This 1950s Secret Social Club Printed The First Lesbian Magazine

    In 1955, a group of eight women founded a secret club which would become the first lesbian civil rights organization in the U.S.

    During the 1950s, being an out gay woman was rarely heard of and nearly impossible.

    If you were in the closet, but didn't want to risk heading out to the gay bars, you had very few options for socializing.

    Del Martin and Phyllis Lyon, who lived in San Francisco, were among the women who became frustrated with their blatant lack of options.

    The women, along with five others, started a small social club which would became the first lesbian civil rights group: The Daughters Of Bilitis, or DOB.

    As one woman put it, "All lesbians will know Bilitis, but no one else will!"

    Phyllis later joked that she didn't actually know the Bilitis reference at the time.

    At first, the group had trouble recruiting members. How do you advertise a secret club?

    The solution came in the form of a simple newsletter, sent out to any gay women they knew of. Eventually, the newsletter became the first lesbian magazine, The Ladder.

    Early editions were a dozen or so hand-stapled pages long, produced on a typewriter, copied by a mimeograph.

    Most of us need a refresher on what a mimeograph is. It's okay.

    Inside you could read book reviews, poetry, short stories, and news from recent DOB meetings.

    The DOB's official statement was printed on the inside of every issue until 1970:

    1.Education of the variant...to enable her to understand herself and make her adjustment to society...this to be accomplished by establishing...a library...on the sex deviant theme; by sponsoring public discussions...to be conducted by leading members of the legal psychiatric, religious and other professions; by advocating a mode of behavior and dress acceptable to society.

    2.Education of the public...leading to an eventual breakdown of erroneous taboos and prejudices.

    3.Participation in research projects by duly authorized and responsible psychologists, sociologists, and other such experts directed towards further knowledge of the homosexual.

    4.Investigation of the penal code as it pertain to the homosexual, proposal of changes,...and promotion of these changes through the due process of law in the state legislatures.

    Famous gay activist Barbara Gittings founded the New York chapter of the DOB, and ran it from 1958 to 1963.

    The Ladder's editor position changed hands from Del Martin to Gittings in 1963.

    Here she is being extremely efficient and planning issues six months ahead of time:

    By the time of its last issue in 1972, The Ladder had grown from a simple newsletter into a 40+ page publication.

    Unfortunately by 1972, the publication had run out of funds and it's long run finally came to a close.

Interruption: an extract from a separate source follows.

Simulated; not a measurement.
{"material": "amorphous SiO₂/largely crystalline HfO₂ with an oxide layer of 75% Sn and 25% Ce", "family": "dipole layers between amorphous silica and largely crystalline hafnia", "design": {"dopant": "Sn", "codopant": "Ce", "share": 25}, "added_cations_1e14_per_cm2": {"Ce": 1.81, "Sn": 5.44}, "method": "Learned potentials made this structure. NEP89 quenched the two films, and PET-MAD relaxed them, and then, with every mass set to 25 u, melted the middle of the stack at 5000 K, held it at 3200 K for 4.5 ps, cooled it to 1400 K in 9 ps and then to 100 K, and relaxed it. r²SCAN at 500 eV (PAW, Γ point, dipole correction) then relaxed it for up to 12 steps, towards 0.12 eV/Å. Atoms tagged 0 stayed where the potentials put them, and those tagged 2 moved as one body. The undoped stacks' and crystalline oxides' values were calculated beforehand in the DFT code, with the same PAW files. A threshold shift is the vacuum step of a blank, which is the same stack with a layer of HfO₂, less this stack's.", "check_against_measurements": "This method missed its check: for six elements, differences between mean shifts were 0.32 V off, where 0.25 was allowed and predicting no change gives 0.44. That supports a large change's direction, and not its size. The other quantities are unchecked. No measured shift was compared for Ce. No measured shift was compared for Sn.", "limits": "There is no silicon channel, gate metal or fixed charge, and the layer was put at the interface by hand. The potentials have no explicit long-range electrostatics. PET-MAD's energies favour large dipoles more than r²SCAN's do, so it probably exaggerates differences between layers. The slab's free faces can set its gap. The melt's height is fixed by an assumed volume for each oxide, which the added thickness mostly repeats.", "note": "This is one small glass. Its step scatters from glass to glass by 0.6 to 1.2 V, depending on the layer, so only the mean of many is a prediction. A state's shares are as the DFT code divides it among the atoms, and another division would give other shares.", "zero_of_the_shifts": "The blank only adds HfO₂ to HfO₂, which should shift nothing, yet its vacuum step lies 0.26 ± 0.05 V from that of the stack with no layer, for an unknown cause. So the zero of these shifts is unsure by about that much, and those from the blank were mostly more negative than the measured ones. This layer's mean shift is negative from the blank and positive from the stack with no layer, so the calculation doesn't show which way it moves a threshold.", "threshold_shift_of_all_cells_V": {"mean": -0.17, "standard_error": 0.061, "cells": 120, "mean_from_the_stack_with_no_layer": 0.108}, "r2SCAN": {"vacuum_step_hafnia_less_silica_eV": -1.667, "slab_gap_eV": 1.661, "highest_filled_state_shares": {"O": 0.95, "Si": 0.0, "Hf": 0.04, "Sn": 0.01, "Ce": 0.0}, "lowest_empty_state_shares": {"O": 0.03, "Si": 0.0, "Hf": 0.0, "Sn": 0.0, "Ce": 0.97}, "threshold_shift_V": -0.337, "largest_force_left_eV_per_angstrom": 0.098, "dopants": {"Ce": {"effective_coordination_number": 4.2, "oxygen_bond_angstrom": 2.212, "share_of_its_oxygens_on_Si": 0.67, "share_of_its_oxygens_on_Hf": 0.56}, "Sn": {"effective_coordination_number": 5.12, "oxygen_bond_angstrom": 2.044, "share_of_its_oxygens_on_Si": 0.33, "share_of_its_oxygens_on_Hf": 0.67}}, "Si_O_Si_bridges": 40, "oxygens_on_one_Si": 17, "O_O_bonds": 0}, "structure_from_the_learned_potentials": {"cell_angstrom": [10.5, 10.5, 30.0], "elements": "O O Si O Si Si Si O O O O Si O O O O O O O Si O Si O Si O Si Si O O Si O Si O O O O O Si O O Si O Si Si O O Si O O O O Si Si O O O Si O Si O O O O O O O O Si O Si Si O Hf O O Hf O Hf O O Hf O Hf O O O O O Hf Hf O O Hf O O O O Hf O O Hf O O O O O O O Hf Hf O O O O Hf O Hf O Hf Hf O O Hf Hf Hf O O Hf O O Hf O Hf O O O O Hf O Hf O O O O Sn O Sn O O O O O Ce Sn Sn O Sn O O O O O Ce O Sn O O O", "tags": "011100011011011010010101011011011011110001000101111110110001100010011101221111111222212112211211212112111122122121222221122211212222211122112121111111111111111111111111", "positions_angstrom": [[1.367, 3.552, 9.191], [0.951, 4.912, 11.342], [6.684, 5.175, 9.746], [5.007, 2.694, 12.428], [2.68, 0.043, 7.396], [1.785, 3.06, 7.695], [7.221, 2.867, 6.08], [7.746, 2.559, 12.634], [8.422, 9.164, 13.529], [1.906, 1.447, 7.628], [2.96, 0.715, 12.711], [3.644, 9.563, 16.592], [5.672, 4.278, 8.783], [6.226, 9.238, 11.301], [5.714, 7.314, 12.879], [3.459, 10.0, 8.742], [9.608, 6.271, 15.551], [0.466, 3.497, 6.77], [2.461, 7.602, 8.721], [3.615, 6.422, 16.749], [6.526, 1.433, 5.678], [8.624, 7.064, 16.622], [8.234, 2.994, 7.432], [7.021, 10.448, 10.572], [9.153, 5.465, 6.702], [5.485, 7.777, 11.358], [9.34, 2.401, 12.901], [6.089, 9.77, 6.912], [8.409, 0.364, 11.272], [6.461, 2.672, 11.645], [8.081, 5.749, 9.02], [0.237, 8.668, 10.994], [10.377, 2.611, 11.594], [5.876, 3.805, 6.293], [10.147, 4.915, 19.376], [9.154, 8.521, 11.277], [6.105, 6.504, 10.499], [1.146, 3.413, 10.841], [10.291, 7.312, 8.015], [7.688, 7.738, 7.49], [4.943, 3.433, 7.603], [9.774, 3.288, 14.179], [8.811, 6.591, 7.823], [9.366, 3.856, 6.55], [3.839, 0.305, 6.248], [3.961, 8.12, 10.843], [5.399, 0.698, 6.645], [2.589, 2.886, 11.354], [1.084, 5.95, 13.805], [9.318, 6.035, 12.524], [10.407, 10.056, 18.882], [0.422, 6.058, 12.312], [0.698, 5.873, 15.362], [5.242, 8.067, 8.702], [6.865, 4.075, 10.92], [3.307, 10.015, 15.074], [3.756, 8.474, 9.274], [8.5, 3.417, 5.16], [6.584, 8.789, 8.08], [2.804, 2.791, 14.026], [1.004, 7.358, 11.502], [1.533, 9.385, 7.099], [3.312, 3.668, 7.393], [7.314, 9.8, 9.129], [6.266, 1.392, 10.631], [0.505, 9.265, 9.492], [5.182, 1.82, 7.835], [9.222, 9.937, 12.321], [0.892, 4.374, 16.064], [3.434, 2.26, 12.592], [1.046, 8.33, 8.278], [9.54, 0.808, 13.427], [8.406, 9.666, 23.306], [4.908, 0.602, 24.833], [6.756, 9.507, 19.28], [10.15, 3.115, 20.486], [1.441, 9.512, 21.213], [4.692, 5.263, 19.325], [2.916, 5.982, 18.135], [6.27, 6.544, 19.909], [8.12, 5.512, 19.51], [10.153, 5.534, 23.024], [1.401, 4.415, 23.31], [3.156, 0.278, 23.021], [3.154, 5.526, 23.015], [1.172, 6.859, 21.256], [10.156, 0.284, 23.013], [5.105, 3.026, 16.328], [1.62, 5.63, 19.726], [6.655, 7.002, 24.406], [1.403, 0.6, 24.834], [8.578, 9.536, 21.076], [4.888, 0.034, 19.419], [1.401, 3.042, 24.784], [4.939, 1.511, 20.942], [4.845, 10.494, 17.204], [4.9, 3.044, 24.788], [8.694, 10.179, 15.313], [3.153, 3.0, 22.828], [2.136, 9.904, 17.298], [6.534, 2.77, 20.572], [8.402, 5.854, 24.84], [1.405, 4.136, 21.192], [7.869, 5.856, 17.437], [7.809, 8.117, 15.733], [1.141, 1.772, 20.391], [10.154, 8.257, 22.827], [6.654, 8.255, 22.823], [6.852, 8.215, 20.77], [10.155, 7.004, 24.412], [4.905, 5.853, 24.829], [0.109, 9.17, 15.467], [10.156, 3.008, 22.826], [10.253, 1.038, 15.88], [3.155, 6.999, 24.402], [3.155, 8.252, 22.819], [10.156, 1.75, 24.408], [6.656, 0.283, 23.016], [6.656, 1.748, 24.411], [3.088, 2.572, 20.732], [1.193, 7.706, 19.09], [8.406, 0.601, 24.834], [1.404, 9.666, 23.305], [3.155, 1.749, 24.412], [10.388, 8.321, 20.665], [4.955, 4.082, 21.11], [8.404, 8.296, 24.779], [2.989, 8.247, 20.695], [4.904, 8.294, 24.777], [8.407, 3.042, 24.781], [4.904, 4.411, 23.309], [6.656, 5.53, 23.018], [8.405, 4.418, 23.311], [4.934, 9.22, 21.195], [3.75, 8.944, 19.036], [8.259, 4.185, 21.087], [1.407, 8.294, 24.778], [4.906, 9.665, 23.305], [6.301, 1.544, 18.792], [6.51, 4.598, 16.434], [1.407, 5.853, 24.835], [8.478, 1.796, 20.354], [6.65, 3.004, 22.83], [6.892, 5.384, 14.752], [1.344, 1.1, 18.36], [2.108, 1.951, 16.604], [0.695, 8.492, 17.279], [5.134, 5.829, 17.329], [3.458, 5.343, 15.52], [3.534, 6.359, 20.516], [8.076, 0.215, 17.263], [3.949, 7.979, 16.488], [1.569, 0.349, 14.32], [8.446, 0.174, 19.197], [3.094, 3.446, 15.855], [0.428, 9.839, 12.158], [9.891, 2.934, 16.208], [8.652, 7.093, 20.586], [1.557, 6.928, 16.263], [3.182, 1.156, 19.197], [3.086, 3.906, 19.279], [7.01, 0.736, 15.014], [7.701, 6.949, 13.541], [7.89, 3.091, 16.611], [6.401, 1.384, 16.742], [6.544, 4.154, 19.014], [10.328, 2.486, 18.269], [9.402, 7.778, 17.832]]}, "structure_after_r2SCAN": {"cell_angstrom": [10.5, 10.5, 30.0], "elements": "O O Si O Si Si Si O O O O Si O O O O O O O Si O Si O Si O Si Si O O Si O Si O O O O O Si O O Si O Si Si O O Si O O O O Si Si O O O Si O Si O O O O O O O O Si O Si Si O Hf O O Hf O Hf O O Hf O Hf O O O O O Hf Hf O O Hf O O O O Hf O O Hf O O O O O O O Hf Hf O O O O Hf O Hf O Hf Hf O O Hf Hf Hf O O Hf O O Hf O Hf O O O O Hf O Hf O O O O Sn O Sn O O O O O Ce Sn Sn O Sn O O O O O Ce O Sn O O O", "tags": "011100011011011010010101011011011011110001000101111110110001100010011101221111111222212112211211212112111122122121222221122211212222211122112121111111111111111111111111", "positions_angstrom": [[1.367, 3.552, 9.191], [1.166, 4.974, 11.319], [6.698, 5.171, 9.723], [5.242, 2.796, 12.438], [2.68, 0.043, 7.396], [1.785, 3.06, 7.695], [7.221, 2.867, 6.08], [7.989, 2.63, 12.59], [8.62, 9.355, 13.543], [1.906, 1.447, 7.628], [3.186, 0.836, 12.604], [4.121, 9.761, 16.506], [5.672, 4.278, 8.783], [6.386, 9.199, 11.354], [5.838, 7.276, 12.867], [3.459, 10.0, 8.742], [10.085, 6.441, 15.502], [0.466, 3.497, 6.77], [2.461, 7.602, 8.721], [4.078, 6.606, 16.624], [6.526, 1.433, 5.678], [9.091, 7.23, 16.534], [8.234, 2.994, 7.432], [7.138, 10.429, 10.595], [9.153, 5.465, 6.702], [5.544, 7.776, 11.366], [9.582, 2.511, 12.888], [6.089, 9.77, 6.912], [8.574, 0.37, 11.196], [6.673, 2.698, 11.636], [8.081, 5.749, 9.02], [0.345, 8.691, 11.005], [10.59, 2.668, 11.574], [5.876, 3.805, 6.293], [10.652, 5.13, 19.263], [9.282, 8.518, 11.389], [6.098, 6.487, 10.481], [1.328, 3.473, 10.828], [10.291, 7.312, 8.015], [7.688, 7.738, 7.49], [4.943, 3.433, 7.603], [10.066, 3.413, 14.13], [8.811, 6.591, 7.823], [9.366, 3.856, 6.55], [3.839, 0.305, 6.248], [4.029, 8.183, 10.855], [5.399, 0.698, 6.645], [2.812, 3.004, 11.299], [1.5, 6.068, 13.723], [9.615, 6.111, 12.605], [10.891, 10.254, 18.792], [0.698, 6.124, 12.304], [1.146, 6.015, 15.287], [5.242, 8.067, 8.702], [7.015, 4.074, 10.857], [3.786, 10.261, 14.999], [3.756, 8.474, 9.274], [8.5, 3.417, 5.16], [6.584, 8.789, 8.08], [3.089, 2.887, 13.989], [1.201, 7.425, 11.449], [1.533, 9.385, 7.099], [3.312, 3.668, 7.393], [7.314, 9.8, 9.129], [6.402, 1.38, 10.692], [0.505, 9.265, 9.492], [5.182, 1.82, 7.835], [9.418, 10.07, 12.315], [1.332, 4.51, 15.963], [3.669, 2.384, 12.53], [1.046, 8.33, 8.278], [9.793, 0.925, 13.378], [8.928, 9.931, 23.196], [5.43, 0.867, 24.723], [7.266, 9.761, 19.201], [10.646, 3.361, 20.391], [1.956, 9.754, 21.095], [5.192, 5.51, 19.217], [3.396, 6.192, 18.026], [6.778, 6.799, 19.784], [8.625, 5.758, 19.414], [10.675, 5.799, 22.914], [1.923, 4.68, 23.2], [3.678, 0.543, 22.911], [3.676, 5.791, 22.905], [1.686, 7.105, 21.154], [10.678, 0.548, 22.903], [5.545, 3.219, 16.232], [2.12, 5.867, 19.627], [7.178, 7.267, 24.296], [1.926, 0.865, 24.724], [9.099, 9.791, 20.972], [5.377, 0.261, 19.333], [1.923, 3.308, 24.674], [5.437, 1.759, 20.86], [5.317, 10.694, 17.129], [5.422, 3.309, 24.678], [9.084, 10.326, 15.3], [3.675, 3.265, 22.718], [2.593, 10.076, 17.193], [7.02, 3.021, 20.471], [8.925, 6.119, 24.73], [1.924, 4.371, 21.08], [8.346, 6.025, 17.349], [8.244, 8.293, 15.706], [1.627, 2.014, 20.293], [10.676, 8.522, 22.717], [7.176, 8.52, 22.713], [7.36, 8.448, 20.666], [10.677, 7.269, 24.302], [5.427, 6.118, 24.719], [0.546, 9.31, 15.351], [10.678, 3.272, 22.716], [10.694, 1.194, 15.776], [3.678, 7.264, 24.292], [3.677, 8.517, 22.709], [10.678, 2.015, 24.298], [7.178, 0.548, 22.906], [7.178, 2.014, 24.301], [3.587, 2.809, 20.632], [1.689, 7.913, 18.985], [8.928, 0.866, 24.724], [1.927, 9.931, 23.195], [3.677, 2.014, 24.302], [10.896, 8.565, 20.561], [5.472, 4.349, 21.009], [8.926, 8.561, 24.669], [3.5, 8.477, 20.597], [5.426, 8.559, 24.667], [8.929, 3.307, 24.671], [5.426, 4.676, 23.199], [7.178, 5.795, 22.908], [8.927, 4.683, 23.201], [5.442, 9.454, 21.085], [4.25, 9.161, 18.922], [8.767, 4.44, 20.983], [1.929, 8.559, 24.668], [5.428, 9.93, 23.195], [6.753, 1.792, 18.703], [6.965, 4.79, 16.357], [1.929, 6.118, 24.725], [8.964, 2.044, 20.268], [7.172, 3.269, 22.72], [7.346, 5.598, 14.701], [1.822, 1.28, 18.302], [2.567, 2.119, 16.576], [1.18, 8.642, 17.163], [5.607, 6.051, 17.207], [3.908, 5.484, 15.43], [4.026, 6.587, 20.403], [8.549, 0.448, 17.217], [4.401, 8.169, 16.354], [1.941, 0.43, 14.282], [8.958, 0.415, 19.132], [3.529, 3.592, 15.78], [0.593, 9.91, 12.087], [10.321, 3.084, 16.14], [9.157, 7.34, 20.486], [2.038, 7.084, 16.146], [3.658, 1.353, 19.135], [3.63, 4.108, 19.159], [7.422, 0.901, 14.976], [7.937, 7.177, 13.385], [8.331, 3.266, 16.544], [6.845, 1.606, 16.679], [7.04, 4.396, 18.913], [10.777, 2.647, 18.177], [9.891, 7.951, 17.738]]}, "run_times": ["melt and quench of 2 cells with the learned potential PET-MAD, 64 runs (168 atoms): 2,030 to 7,468 s each on 4 vCPUs (AMD EPYC, Intel Xeon).", "r²SCAN relaxation, 128 runs (168 atoms): 374 to 7,427 s each on 16 vCPUs (AMD EPYC, Intel Xeon).", "HSE06 single point, 3 runs (168 atoms): 549 to 1,929 s each on 16 vCPUs (AMD EPYC, Intel Xeon)."]}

    The impact of the DOB on the lives of women was described by historian Martin Meeker:

    "The DOB succeeded in linking hundreds of lesbians across the country with one another and gathering them into a distinctly modern communication network that was mediated through print and, consequently, imagination, rather than sight, sound, smell, and touch.

    The couple who helped start it all, Del Martin and Phyllis Lyon, were finally married in San Francisco in 2008.